But back to me and my wild and crazy winter.
I finished the first draft of Greenglass House in November and turned it in to my brilliant editor at Clarion, Lynne Polvino. While Lynne works through her notes, the book is already on its way to the designers, who will start to think about what the final package will look like. Not that there isn’t loads left to do; I’ve actually held off sending Greenglass to the Kid Editors until I hear Lynne’s thoughts on the ending. I have had loads to keep me busy in the meantime (see below). Greenglass House is still scheduled for publication in spring of 2014. If you need something to tide you over, why not poke around the website of the Nagspeake Board of Tourism and Culture, the official website of the city where Greenglass House takes place?
Here’s a weird thing, while I’m on the subject: Greenglass House was a ridiculously terrifying and, I guess because of that, a wildy satisfying book to write. Why terrifying? For one thing, it’s my first contemporary novel. For another, it involves role-playing games, which I am fascinated by but have precious little practical experience with (and which I know will get me in trouble if I somehow wind up doing it wrong). But most frightening of all to me, it’s a far quieter story than either The Boneshaker or The Broken Lands. It’s not a story in which the fate of the world or even a town hangs in the balance; it’s a story about people, about secrets, about family, about identity, and about generosity. And, you know, some weird stuff happens, too. In fact, as I read the draft over, I can tell where I was starting to worry, because on the next page, something weird happens. When I get too far out of my comfort zone, I guess I default to oddball.

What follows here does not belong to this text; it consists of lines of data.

First-principles data

Calculations on Hg5Zr11N7 (R3m) with r2SCAN yield a modulus of elasticity in shear of 69 GPa and a modulus of elasticity in tension of 180 GPa. Calculations on ScGeTe3 (R-3) with r2SCAN+D4 yield a cell volume per atom of 31.4 Å³ per atom. Calculations on cubic Mg₂SiO₄ (No. 227) with a fit to the RPA's screening (on r2SCAN's bands) yield an inverse screening radius of 1.50 Å⁻¹. With r2SCAN, we obtain for CoPt3Cu2 (P4/mmm) a formation enthalpy of -0.16 eV per atom. Calculations on triclinic Ta₂Hf₆BaSb₄S₂₄ (No. 2) with r2SCAN yield a net magnetization of 0.00 μB/atom. With r2SCANh, we obtain for orthorhombic Zn₂O₂H₂ (No. 31) a net magnetization of 0.00 μB/atom. With r2SCAN+rVV10, we obtain for orthorhombic W₃SeS₅ (No. 36) a cell volume per atom of 18.6 Å³ per atom. With r2SCAN, we obtain for the (001) surface of SrCaPd (Pnma) a work function of 2.54 eV. Calculations on Ti2InBi (P4/nmm) with r2SCAN yield a largest local moment of 1.10 Bohr magnetons, a saturation magnetization of 0.00 T, a magnitude of the spin polarization at the Fermi level of 0.00 % and a ferromagnetic stabilization energy relative to the lowest competing magnetic order of -9 meV per magnetic atom. With r2SCAN+rVV10, we obtain for monoclinic Ac₂C₂N (No. 12) a theoretical electronic band gap of 0.00 eV. With r2SCAN, we obtain for triclinic lanthanum scandium tungsten oxide LaScW₃O₁₂ (No. 2) (no spin) a cell volume per atom of 13.8 Å³ per atom. With r2SCAN, we obtain for otavite (CdCO3) (R-3c) a volumetric mass density of 4.98 g/cc, an E_compound − E_competing phases of -186 meV per atom and a cohesive energy E_c of 4.95 eV per atom. Experiment gives CdCO3 (R-3c) a density of 5.03 g/cm³ (otavite).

DFT results

| compound | space group | functional | calculated smallest direct gap [eV] |
|---|---|---|---|
| GaLaO6Te | No. 163 | HSE | 5.35 |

First-principles data

When an In atom (bonded to 5 O; 2.68 Å from the defect) at interstitial H (charge -1; as H on metal; nearest metals Ga at 1.6 Å, In at 2.7 Å, Ga at 2.7 Å, Ga at 2.9 Å and Zn at 2.9 Å) in low-density non-crystalline InGaZnO4 (mass density 5.24 g/cm³) is calculated with r²SCAN (remark: such values missed their lab check, which had only other elements; a learned potential made the glass; usually not the lowest form at this charge), the ¹¹⁵In quadrupolar coupling constant C_Q is -381 MHz and the quadrupole asymmetry parameter η is 0.46.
hafnium zirconium niobium oxide (HfZr$_{2}$NbO$_{8}$) (P-4m2, #115), +2% strain applied along the [100] axis by MACE-MPA-0 (machine-learned potential) -> ΔE vs. the undeformed cell 2.373 meV/atom, applied uniaxial stress (σ > 0 for tension) 3.302 GPa
mercury zinc sulfide (HgZn$_{3}$S$_{4}$) (P3m1, #156), (0001)-plane biaxial strain: +1.5% by DFT-LDA -> calculated smallest direct gap 0.734 eV
Na$_{2}$Bi$_{2}$S$_{3}$Se (Imm2, #44) by GGA-PBE -> maximum distance from Na to its first-shell neighbors 3.176 Å
L10 CoPt (P4/mmm, #123) by GGA-PBE -> electronic DOS in a window of about ±0.2 eV centered on the Fermi energy 1.139 states/eV per atom, mean Fermi speed 3.794 10⁵ m/s, spin polarisation of the electronic states near the Fermi level -64.51 %, maximum site-projected spin moment 1.905 μB; vs expt.: ordered moment = 1.7 μB (for Co, on a powder)
Si (Pm-3m) by GGA-PBE -> highest zone-center phonon frequency of the computed cell 247.1 cm⁻¹
Nb3VC2 (P3m1) by HSE06+D3(BJ) -> calculated energy band gap 0.00 eV
PtNiGe2 (Pmc21), -1.6% biaxial strain in the (001) plane by LAK -> electronic DOS in a window of about ±0.2 eV centered on the Fermi energy 0.257 states/eV per atom
intermetallic PdFe (R-3m, #166) by EAM (force field) (remark: not the ground state) -> Voigt–Reuss–Hill shear modulus 51.41 GPa, VRH-averaged elastic modulus E 139.1 GPa, C$_{11}$ 255.0 GPa, C$_{12}$ 127.7 GPa, C$_{13}$ 99.94 GPa, C$_{33}$ 251.5 GPa
indium aluminum nitride (InAl$_{3}$N$_{4}$) (P3m1, #156), at 2 GPa by GGA-PBEsol -> a-axis length 3.195 Å, c-axis lattice parameter 10.42 Å, D$_{calc}$ 4.537 g/cm^3, average distance from each atom to its closest neighbor 1.908 Å, d$_{min}$(N–first shell) 1.867 Å, maximum distance from N to its first-shell neighbors 2.175 Å
cobalt nickel silicide (Co$_{2}$NiSi$_{6}$) (I4/mmm, #139), +2% strain applied along the [110] axis by PET-OMAD-S (machine-learned potential) -> ΔE vs. the undeformed cell 2.604 meV/atom, applied uniaxial stress (σ > 0 for tension) 3.160 GPa
YSc6InN8 (Cmmm) by GGA-PBE -> maximum distance from Sc to its first-shell neighbors 2.308 Å
Sn$_{3}$Ge$_{4}$Se$_{4}$Te$_{3}$ (R3m, #160) by GGA-PBEsol -> a-axis length 4.143 Å, c-axis lattice parameter 72.27 Å, D$_{calc}$ 6.240 g/cm^3, average distance from each atom to its closest neighbor 2.846 Å, d$_{min}$(Ge–first shell) 2.734 Å, maximum distance from Ge to its first-shell neighbors 3.045 Å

Task: estimate the revTPSS result for B20 cobalt monosilicide (No. 198).
Answer: ρ$_{calc}$ 6.89 g/cc and electronic DOS g(E$_{F}$) 0.15 per eV per atom
Experimentally, it has a density of 6.5 g/cm³ (B20).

Computed values

formula	space group	system	functional	remark	ω$_{max}$(Γ) [cm⁻¹]
monoclinic La$_4$C$_2$N$_5$	No. 12	-	PET-OMat-S (machine-learned potential)	without LO-TO splitting	1101
trigonal ordered Ta$_{0.5}$Nb$_{0.5}$C	No. 164	fixed TaMoC$_2$ cell	SevenNet-l3i5 (machine-learned potential)	without LO-TO splitting	581
rhombohedral Nb$_2$CN	No. 166	under uniaxial strain of +0.8% in the [0001] direction	PET-MAD-S 1.6 (machine-learned potential)	without LO-TO splitting	610
hcp ruthenium	-	+3% biaxial (10$\bar{1}$0) strain at constant perpendicular cell length	DFT-PBE	without LO-TO splitting	196
trigonal ordered ZnSe$_{0.5}$Te$_{0.5}$	No. 156	at 8 GPa	Stillinger-Weber (force field)	without LO-TO splitting	340
LuGaGe	Imma	-	MACE-MPA-0 (machine-learned potential)	without LO-TO splitting	232
trigonal ordered In$_{0.5}$Ga$_{0.5}$N	No. 156	(0001) in-plane biaxial strain of +1.5%	DFT (LDA)	without LO-TO splitting	651
trigonal PtCuAl	No. 156	-	PET-OMat-S (machine-learned potential)	without LO-TO splitting	333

Simulation summary

[vdW-DF2] Cr2TiSe4 in C2/m (remark: doubtful: it includes the strain energy of another functional's geometry): heat of formation = -0.65 eV/atom
[LDA (VWN)] EuLiTeF in P4/nmm, no. 129: magnetic moment per atom = 1.75 μ_B/atom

Simulation summary

* Ta4Ru (100) (I4/m): r2SCAN+rVV10 work function 3.95 eV
* Sr2Pd7ZnP3 (116) (I-4m2): r2SCAN work function 3.97 eV
* Zr4PtGa (I422), (332) surface: r2SCAN work function 3.94 eV
* AcSn5 (001) (Immm): r2SCAN work function 4.23 eV
* CaLaAuSi3 (110) (Fmmm): r2SCAN work function 3.43 eV
* MgSn2As2 (0001) (R-3m): r2SCAN+rVV10 work function 3.99 eV
* C14 ZrAl2 (P63/mmc), (21-30) surface: r2SCAN work function 3.98 eV
* YFeSi2 (P21/m), (010) surface: r2SCAN work function 3.97 eV
* Mg2In5 (C2/c), (100) surface: r2SCAN work function 4.02 eV
* Zr4TaAl3 (110) (I4/mcm): r2SCAN work function 4.10 eV
* Co6Si2B (P-62m), (10-10) surface: r2SCAN work function 4.78 eV
* Ti4Pb (100) (I4/m): r2SCAN work function 3.43 eV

Calculated properties

PET-OMat-S (machine-learned potential) predicts that intermetallic TaPd₁₁Sn₄ [No. 40] (large pair separation) has an interaction energy of the pair (negative for attraction) of -0.038 eV.
SevenNet-0+D3(BJ) (machine-learned potential) gives Ba₃SiS₄O [No. 160] a highest zone-centre vibration of the computed cell of 862.3 cm⁻¹ and an energy of mixing from Ba3SiO5 and Ba3SiS5 in the P-43m structure of -31.50 meV/atom.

Computed values

According to GGA-PBEsol, Ru₂Mo in C2/m, no. 12 has an atomic volume of 14 Å³/atom.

Simulation summary

We ran r²SCAN+rVV10//rev-vdW-DF2 on the cyclic adsorbate cyclo[CH(O)CHCHCHCH] on a Cu(111) slab (remark: the same calculation in rev-vdW-DF2 missed its lab check) and found that its formation energy (against H2O(g), CH4(g) and H2(g)) is 6.85 eV.
When oxygen interstitial (O_i) in a-InGaZnO4 quenched at a rate of 3 K/ps (site hosting a peroxo group at defect charge 0, one O neighboring Zn at 2.05 Å and In at 2.24 and 2.26 Å, its partner In at 2.13 and 2.17 Å, Fermi level at the bottom of the conduction band, with respect to 1/2 O2) is calculated with DD-PBE0 (remark: a learned potential made the glass; not checked against measurements, and a related check on crystals missed; a single hole may be bound too weakly; one site in one model; includes a lasting rearrangement of the glass), the formation energy (charge -1) is 0.19 eV.
We ran RPBE//rev-vdW-DF2 on SiH2Br on Si-terminated h-MoSi2(10-11) (remark: the same calculation in rev-vdW-DF2 missed its lab check; some starts fell apart, so it may be short-lived) and found that its formation energy (against SiH4(g), HBr(g) and H2(g)) is -0.72 eV.
When an O vacancy near the interface of amorphous HfO2 on amorphous InGa3Zn2O8 (5.0 Å into the amorphous InGa3Zn2O8 from interface 2, at a site bonded to 2 Ga + 1 In, Fermi level at the VBM of amorphous InGa3Zn2O8, against O2 molecules) is calculated with DFT-HSE06 (remark: one site in one model; a nearby site is lower; a lower state of another sort isn't counted; includes a wider rearrangement of the stack; not converged with the cell's size; a lower structure may be missing; not checked against measurements), the formation energy (charge +2) is -2.43 eV.
We ran optB88-vdW//rev-vdW-DF2 on RuCp adsorbed on Ru(0001) precovered with 3.9 CN per nm² (simulation cell of 1.02 nm² in the surface plane) (remark: the same calculation in rev-vdW-DF2 missed its lab check on clean surfaces) and found that its formation energy (against Ru(s), CH4(g) and H2(g)) is 4.51 eV and its change in adsorption energy from the clean surface (positive if weaker) is -0.38 eV.
When RhO(chd) adsorbed on Rh(211) (chd: 1,3-cyclohexadiene) is calculated with RPBE//rev-vdW-DF2 (remark: the same calculation in rev-vdW-DF2 missed its lab check), the formation energy (against Rh(s), CH4(g), H2O(g) and H2(g)) is 7.06 eV.
We ran HISS on an O vacancy in amorphous Ga2O3 (mean over sites, Fermi level at the conduction band minimum, against ½O2) (remark: a learned potential made the glass; not checked against measurements) and found that its formation energy (charge +2) is 6.17 eV and its formation energy (charge 0) is 4.30 eV.
When an O vacancy near the interface of amorphous Al2O3 on amorphous In3GaZn2O8 (6.8 Å into the amorphous In3GaZn2O8 from interface 1, at a site bonded to 1 Ga + 1 In + 2 Zn, Fermi level at the VBM of amorphous In3GaZn2O8, against O2 molecules) is calculated with DFT-r2SCAN (remark: one site in one model; includes a wider rearrangement of the stack; not converged with the cell's size; an unsure charge correction; a lower structure may be missing; not checked against measurements), the formation energy (charge +2) is 0.53 eV.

LaTiSnO6 in I-4 by SCAN (remark: doubtful: it includes the strain energy of another functional's geometry) -> mixing enthalpy with respect to I-42m LaTi2O6 and I-42m LaSn2O6 6.331 meV atom⁻¹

Calculated properties

| crystal | symmetry | method | electronic dielectric permittivity ε_el (r2SCAN meta-GGA) |
|---|---|---|---|
| Cs2CaBr4 (cesium calcium bromide) | Pbam, orthorhombic | r2SCAN meta-GGA | 2.72 |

On Christmas Day I received the final piece of artwork from the last of the twelve reader artists behind The Illustrated Kairos Mechanism, and this month I put that edition together. On Monday I sent the final book to the good folks at Vook to convert into a PDF. As soon as I get that back, it’ll be available right here at The Clockwork Foundry, free or pay-what-you-like, with eighteen (EIGHTEEN!) brand-new and outstanding illustrations. Should you choose to make a donation, all proceeds go toward this summer’s publication of the second volume of the Arcana series, Bluecrowne. But donation or not, check it out. I cannot say enough about the work these artists have done. (The image here, by the way, is Candice Fortenberry’s illustration for Chapter Twelve.)
This week I finished the first half of The Left-Handed Fate, my first book with Holt and the wonderful Noa Wheeler. I cannot tell you how much I am loving writing this book, but much like The Broken Lands, it is a tremendously research-heavy project. I’ve been assembling my research materials for LHF for almost two years, since I first wrote the proposal, and since the actual book sale of course the library has grown to the point where it almost needs its own floor-to-ceiling bookcase. I also had to move a bunch of my Broken Lands books over to join the LHF pile, because a certain character you know from TBL is returning in LHF, which means I need my conflagrationeer texts where I can get at ’em easily. But thanks to the writing and publishing of The Kairos Mechanism and the writing of Greenglass House (which was due first and which required some research of its own), I really couldn’t dig into that library until the end of October. So now I am researching and writing at the same time, which I’d say isn’t optimal (it results in things like my realizing that the book has to take place a full year earlier and in a different season, which isn’t an inconsequential pair of things to have to change when you’re writing a historical novel set during an actual war) but which I have discovered I don’t mind.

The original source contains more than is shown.